Energetic Particle Physics of the International Thermonuclear Experimental Reactor (ITER)

Fusion energy promises baseload electricity generation with zero greenhouse gas emissions, a virtually inexhaustible supply of fuel, and significantly reduced radioactive waste, compared to fission and coal. The International Thermonuclear Experimental Reactor (ITER), which is now under construction, is the final step towards a demonstration power plant. ITER, will explore the uncharted physics of burning plasmas, where the energy liberated from the confined products of reaction exceeds the energy invested in heating the plasma.

To access burning plasmas conditions, ITER will rely critically on external heating methods such as neutral beam injection. These modify the particle distribution function from a thermal Maxwellian (Fig. a).

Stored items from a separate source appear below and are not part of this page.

Calculated properties

According to r²SCAN, ZrTi$_{7}$N$_{4}$ (No. 38) (uniaxial strain ε = +0.8% along [100]) has an a of 6.178 Å, a b of 6.990 Å, a cell parameter along the c axis of 7.156 Å, a mass per unit volume of 5.183 g cm⁻³, a nearest-neighbor distance averaged over all atoms of 2.079 Å and a shortest bond length from N to its first coordination sphere of 2.042 Å.

According to r²SCAN, MgGaSiN$_{3}$ (No. 9) (-1% (001) biaxial strain) has an atomic volume of 11 Å^3/atom.

According to TM, Cu$_{2}$MoCl$_{6}$ (No. 148) has a magnetic moment per atom of 0.2 Bohr magnetons per atom.

At the PBEsol+D3 level, LaAgGa$_{2}$Al (No. 119) shows a DOS near E$_{F}$ (about ±0.2 eV) of 0.241 states/eV per atom.

According to PBEsol+DMFT, Co$_{3}$Ni$_{3}$Pd$_{2}$ (No. 47) has a largest persistent d-electron local moment in the paramagnet of 1.553 μB, a maximum short-time (τ = 0) d-shell moment of 1.858 μB and a mass enhancement m*/m of 3.886.

According to HSE, KAuCdS$_{2}$ (No. 13) (uniaxial strain ε = +0.5% along [100]) has a calculated band gap E$_{g}$ of 3.0 eV.

At the GGA-PBEsol level, NaAlS$_{2}$ (No. 160) (remark: without LO-TO splitting) shows a highest optical phonon frequency at Γ of 443 cm^-1.

According to HSE, Ge1 Li2 S2 Se2 Zn1 (#42) (remark: doubtful: it includes the strain energy of another functional's geometry) has a heat of formation of -0.9 eV/atom.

Hf2Ni4ZnGa (P-3m1) by HSE06 => theoretical VBM–CBM gap 0.00 eV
Simulation summary

At the r2SCAN level, Ti₂TaN₃ (space group R32) shows a basal-plane ρ_e-ph at room temperature of 40.11 μΩ cm, a c-axis electron-phonon resistivity at room temperature of 66.04 μΩ cm, a λ of 0.809 and a mean free path of electrons at room temperature of 2.122 nm.
At the r2SCAN level, infinite-layer SrCuO2 (space group P4/mmm) shows a basal-plane ρ_e-ph at room temperature of 7.209 μΩ cm, a c-axis electron-phonon resistivity at room temperature of 838.9 μΩ cm, a λ of 0.151 and a mean free path of electrons at room temperature of 20.48 nm.
At the r2SCAN level, Re3Ru5 (space group P-6m2) shows a basal-plane ρ_e-ph at room temperature of 10.05 μΩ cm, a c-axis electron-phonon resistivity at room temperature of 14.64 μΩ cm, a λ of 0.501 and a mean free path of electrons at room temperature of 7.426 nm.
According to r2SCAN, Sn₂Zr₃HfN₂ (space group P3m1) has a basal-plane ρ_e-ph at room temperature of 15.65 μΩ cm, a c-axis electron-phonon resistivity at room temperature of 52.67 μΩ cm, a λ of 0.542 and a mean free path of electrons at room temperature of 6.317 nm.
At the r2SCAN level, SrNiGeN (space group P4/nmm) shows a basal-plane ρ_e-ph at room temperature of 34.42 μΩ cm, a c-axis electron-phonon resistivity at room temperature of 84.29 μΩ cm, a λ of 0.337 and a mean free path of electrons at room temperature of 6.840 nm.
According to r2SCAN, Mo₃Nb₂N₅ (space group P6̄m2) has a basal-plane ρ_e-ph at room temperature of 58.95 μΩ cm, a c-axis electron-phonon resistivity at room temperature of 91.70 μΩ cm, a λ of 1.189 and a mean free path of electrons at room temperature of 2.246 nm.
According to r2SCAN, Zn₂Y₃Sr (space group P4/mmm) (at the lattice parameters of SrCa₃Zn₂) has a basal-plane ρ_e-ph at room temperature of 84.43 μΩ cm, a c-axis electron-phonon resistivity at room temperature of 145.0 μΩ cm, a λ of 0.717 and a mean free path of electrons at room temperature of 1.815 nm.
According to r2SCAN, W₃Nb₂C₂N₃ (space group P3m1) has a basal-plane ρ_e-ph at room temperature of 26.94 μΩ cm, a c-axis electron-phonon resistivity at room temperature of 47.81 μΩ cm, a λ of 0.350 and a mean free path of electrons at room temperature of 9.631 nm.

Schematic particle distribution function with fusion product ($\alpha$) with speed $v_\alpha$, neutral beam injection energy $v_{NBI}$ and thermal speed $v_{th}$

Schematic particle distribution function with fusion product ($\alpha$) with speed $v_\alpha$, neutral beam injection energy $v_{NBI}$ and thermal speed $v_{th}$

Neutral beam injection can unequally heat directions parallel and perpendicular to the confining magnetic field, resulting in pressure anisotropy, which alters the shape of the internal magnetic fields. As the beam ions slow they can resonate with different Alfvén waves (e.g. Fig. b), the mode amplitude grows (Fig. 1c), and the driving distribution function is flattened. These Alfvén resonances, or “thermonuclear ringtones”, which can also be driven by fusion products, are a function of the magnetic geometry and density profile. The drive of multiple Alfvén resonances can lead to nonlinearly enhanced redistribution and radial transport, and thus threaten particle confinement in ITER.

(b) projection of multiple mode $B_r$ wave field of a TAE, (c) nonlinear evolution of 88 coupled TAE modes for an isotropic, static plasma as a function of wave periods $\omega{t}/2\pi$.

(b) projection of multiple mode $B_r$ wave field of a TAE, (c) nonlinear evolution of 88 coupled TAE modes for an isotropic, static plasma as a function of wave periods $\omega{t}/2\pi$.

There are several potential projects in this topical area.

  • Parameter scans of anisotropy for different ITER scenarios. Part of A/Prof. Hole’s ITER Science Fellowship is quantifying the impact of anisotropy for different ITER scenarios, and assessing the impact of anisotropy on the MHD continuum (gap eigenmodes) and linear stability of kink modes.  This project would involve familiarisation with the mathematical physics of toroidal magnetic force balance, an introduction to ITER physics scenarios, and developing a working knowledge of ANU (co)developed equilibrium and stability codes. The project is suitable for an Honours or Masters project.
  • Study of Compressional Alfven eigenmodes. In this project the student will explore the full spectrum of modes permitted within the generalised MHD, MISHKA-3, which comprises the Hall effect. The primary objective is an investigation of Compressional Alfven eigenmodes: these are modes whose frequency extends to the ion cyclotron frequency range and its harmonics, and are driven by velocity gradients of non-Maxwellian energetic beam ions. CAEs, for which the theory is much less developed, are of programmatic importance to fusion, and have been observed in D-T plasmas in the Joint European Torus, and spherical tokamaks. The project is suitable for a Masters or PhD project.